There are 4 different James (Jameses, James’s…whatever) in the Gospels. First is the Apostle James (Mt 10:2, Mk 3:17, Lk 6:14). There is a “James of Alphaeus.” (Mt 10:3, Mk 3:18, Lk 6:15). A third James would be the father of Judas (Lk 6:16), and finally James, brother of the Lord Jesus Christ (Mt 13:55, Mk, 6:3).
The apostle James would be a logical choice, but there is a small problem. He couldn’t write the book from the grave. King Agrippa had him put to death in 44 AD, supposedly before the letter was written. Both James of Alphaeus and the father of Judas are poor choices because they lacked the recognition as an apostle to have written an authoritative book.
This leaves James, half-brother of Jesus. He has a pretty cool story! During the ministry of Jesus, James thought Jesus was a whackadoodle! John 7:3-5 tells us that even Jesus’ brothers did not believe Him! And Mark 3:21 has them calling Jesus “out of His mind!” He evidently came to faith when Jesus appeared to him after his resurrection (1 Corinthians 15:7).
By 44 AD, James was the leader of the church in Jerusalem. Soon after John’s brother (also names James) was killed by Agrippa in 44 AD and Peter was released from prison by an angel of the Lord, Peter called for a report to be given to “James and the brothers” in Jerusalem (Acts 12:17).
By 49-50 AD, James was one of the authorities in the Apostolic Council and gave the final vote that Gentiles should not have to follow the Law of Moses in order to be saved. It was because of James that the church of Jerusalem sent a letter to the churches to say they were saved through the grace of the Lord Jesus (Acts 15:11, 22-29).
In Paul’s letter to the Galatians, written about 52 AD, Paul puts James on a level of importance equal with the apostles and said that James, Peter and John were the “reputed pillars” of the church in Jerusalem (Gal 2:9). Paul even referred to Jewish Christians from Jerusalem as “men who came from James” (Gal 2:12).
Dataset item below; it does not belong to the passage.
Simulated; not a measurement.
{"formula": "K6Ti2O7", "space_group": "P2_1/c", "property": "spin–orbit splittings at the band edges", "method": {"name": "r²SCAN with spin–orbit coupling", "program": "dft", "known_error": "In our tests on 11 semiconductors with no atom heavier than tellurium, r²SCAN's split-off energies were typically 5% under the measured ones (in Carrier and Wei, arXiv:cond-mat/0403409), while its gaps are usually too narrow, and its spin splittings have had only one test against measurement (Sakano et al., arXiv:1205.3005)."}, "notes": ["The bands, and so the gap, were made self-consistent with spin–orbit coupling, with no atom moved.", "The crystal has an inversion, which with time reversal keeps every level twofold, so no band's spins are split.", "Coordinates of k are in the reciprocal axes of the conventional cell.", "The remaining notes are on the crystal's structure and ground state.", "In a wide-gap oxide of Ti, V, Nb, Ta, Mo or W, the gap in r²SCAN is typically 0 to 15% below the measured edge of absorption, by our tests."], "structure": {"cell": {"a": 6.552, "b": 9.267, "c": 11.287, "beta": 123.36}, "sites": [["K", "4e", 0.09, 0.2047, 0.2187], ["K", "4e", 0.2948, 0.526, 0.0455], ["K", "4e", 0.4428, 0.1562, 0.067], ["Ti", "4e", 0.1914, 0.6447, 0.6337], ["O", "2a", 0, 0, 0], ["O", "4e", 0.0013, 0.1986, 0.4275], ["O", "4e", 0.2618, 0.5969, 0.8065], ["O", "4e", 0.4655, 0.6745, 0.6356]], "relaxed_in": "r²SCAN", "starting_structure": "a calculated one from the Materials Project"}, "values": {"r²SCAN_gap_without_the_coupling_eV": 4.12, "r²SCAN_gap_with_the_coupling_eV": 4.12, "valence_top_at": "near k = (0.29, 0.04, 0.08)", "conduction_bottom_at": "Γ", "valence_spin_splitting_meV": 0, "valence_spin_splitting_coefficient_α_eV_Å": 0, "conduction_spin_splitting_meV": 0, "conduction_spin_splitting_coefficient_α_eV_Å": 0}, "ground_state": {"method": "r²SCAN", "program": "dft", "energy_above_hull_meV_per_atom": 3, "magnetic_order": "none"}, "notes_on_the_results": {"notes": ["Without the coupling, neither edge is a threefold level that lies clear of the other bands, so no split-off energy is given.", "The remaining notes are on the crystal's structure and ground state.", "The crystal's relaxation began in space group Pc with 30 atoms in the primitive cell, and ended within 0.03 Å of the higher symmetry of space group P2_1/c."]}, "run_times": {"this_property": ["r²SCAN+SOC single point with band energies (30 atoms, 16 k-points, with a search for the band edges over many further k-points): 58 s on 16 vCPUs (AMD EPYC)."]}}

Galatians 2:12 – For he regularly ate with the Gentiles before certain men came from James. However, when they came, he withdrew and separated himself, because he feared those from the circumcision party.
James earned the name “James the Just” for his piety and righteousness. This title was even used by those who were not Christians!
James died a martyr sometime between 63 and 68 AD.
James 1:1 tells us who this letter is addressed to. It is written to the “twelve tribes scattered abroad.” The Jewish Christians in Jerusalem scattered throughout the lands when the Sanhedrin started persecuting them after the stoning of Stephen. He wrote this letter to any who fled as an encouragement and instruction into their faith.
While there does not seem to be a particular even that caused the writing of the letter, there are many inferences that can be made into the letter for the purpose behind it. Right off the bat, he encourages the Jewish Christians to rejoice during their trials and persecutions. He talked about perseverance and standing firm in the test of faith. He also mentions that the rich were slandering the name of Christ (James 2:6-7) which caused poverty among the persecuted Christians.
He goes on to talk about standing firm in the faith and not falling back into the ways of the world. He addressed numerous sins that they were beginning to revisit.
So overall, this letter was written to instruct, rebuke, correct, and encourage the Jewish Christians with the Word of God so they will remain strong and persevere. He spends much of the letter explaining what living by faith is about.
The letter is really only broken into two parts: the greeting and living by faith.
It is the living by faith section that is the majority of the letter and can be outlined as such:
- Stand firm in trials (1:2-12)
- Face your temptations (1:13-18)
- Hear the Word of God (1:19-27)
- Don’t show favoritism (2:1-13)
- Do deeds that show your faith (2:14-26)
- Tame your tongue (3:1-12)
- Do deeds that come from divine wisdom, not worldly ambition (3:13-5:12)
So over the next 5 weeks, I want to take a chapter a week and study the book of James with you. This is a very important book in the lives of believers and should be, I believe, one of the top 5 books that every believer reads regularly.
James 5:13 – Is anyone among you suffering? He should pray.